Assignment
List every number written in digits in the earnings call excerpt below.

With two full quarters under our belt, the property increase visitation and net theoretical win in the surrounding Durango area by approximately 90% and 88% respectively, while signing up over 55,000 new customers to our database over the same time period. While it's still early days, Durango continues to ramp and remains on track to become one of our highest margin property over the medium and long term, as well as generate a return consistent with or in excess of our prior greenfield developments.
That said and as stated on past earnings calls, we continue to experience cannibalization in line with our expectations primarily at our Red Rock property due to the Durango opening. But consistent with our past performance history, we expect to backfill this revenue given the strong long-term demographic growth profile of the Las Vegas valley and the proximity of our properties to those high-growth areas within the valley.

Information provided
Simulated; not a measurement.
{"formula": "HfZrBi", "space_group": "I4mm", "property": "electric field gradients and quadrupole couplings", "method": {"name": "r²SCAN", "program": "dft", "known_error": "In our tests on 74 crystals, none a known magnet or with a U, 83 quadrupole couplings lay typically 10% from the measured ones, but small ones can be far off, and in four salts with nearly degenerate d orbitals Fe's Mössbauer splittings were mostly 1.6 to 3 times too large."}, "notes": ["The gradients are for atoms at rest. Vzz is the tensor's principal value of largest size. A coupling is the size of eQVzz/h, for the isotope's tabulated quadrupole moment Q (Stone, IAEA, INDC(NDS)-0833, 2021, and for Bi arXiv:2503.19488). The gradients are calculated with harder PAW data than usual, which can change the gradients at elements other than Bi by about a tenth.", "Spin–orbit coupling is left out, which can move the gradients at and beside Hf and Bi. In our tests it moved some heavy elements' by next to nothing, and Bi's in Bi₂Se₃ by over half.", "The gradients are those of the magnetic state, whose order, uneven filling of the orbitals or slight distortion can give a site a gradient or an asymmetry that the structure's symmetry forbids. Where it makes a site's atoms differ, the largest is given. An NQR line leaves out the hyperfine field of that order, which would split it."], "caution": "Some of these results are doubtful; see the notes after them.", "structure": {"cell": {"a": 3.784, "c": 9.727}, "sites": [["Hf", "2a", 0, 0, 0], ["Zr", "2a", 0, 0, 0.3274], ["Bi", "2a", 0, 0, 0.6633]], "relaxed_in": "r²SCAN", "starting_structure": "a calculated one from the Alexandria database"}, "values": {"sites": {"Hf": {"Vzz_1e21_V_per_m2": -8.94, "asymmetry": 0.0, "isotope": "177Hf", "quadrupole_coupling_size_MHz": 729, "highest_NQR_line_MHz": 156}, "Zr": {"Vzz_1e21_V_per_m2": -2.64, "asymmetry": 0.0, "isotope": "91Zr", "quadrupole_coupling_size_MHz": 11.2, "highest_NQR_line_MHz": 3.37}, "Bi": {"Vzz_1e21_V_per_m2": 21.1, "asymmetry": 0.0, "Vzz_axis": "along c (along its bonds to Hf and Zr)", "isotope": "209Bi", "quadrupole_coupling_size_MHz": 215, "highest_NQR_line_MHz": 35.8}}}, "ground_state": {"method": "r²SCAN", "program": "dft", "energy_above_hull_meV_per_atom": 61, "magnetic_order": "antiferromagnetic", "kind_of_order_is_decided_in_this_method": false}, "notes_on_the_results": {"notes": ["By Löwdin's projections, Bi's p orbital along the axis of Vzz holds 1.17 electrons, and the two across it 1.21 each on average. These counts move charge from anions to cations, so they compare only between sites with like neighbours, and to about 0.03 electron. In our tests an imbalance of under 0.2 electron followed the gradient poorly.", "At Hf and Zr, a coarser mesh of k-points may change the gradient by up to a quarter, or by 0.04 × 10²¹ V/m² where it is small.", "The remaining notes are on the crystal's structure and ground state.", "The magnetic order is undecided, since the lowest states are too close to rank with confidence. DFT often gives a metal weak moments that the real one lacks, so this one's may not be real."]}, "run_times": {"this_property": ["r²SCAN single point with electric field gradients, 2 runs (6 atoms, spin-polarised, 800 eV cutoff): 2.3 min (1,352 k-points) and 4.1 min (2,700 k-points) on 16 vCPUs (Intel Xeon).", "r²SCAN single point (6 atoms, 1,600 k-points, spin-polarised): 72 s on 16 vCPUs (Intel Xeon).", "Together these used 2.0 vCPU-hours."]}}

Answer below
90%, 88%, 55,000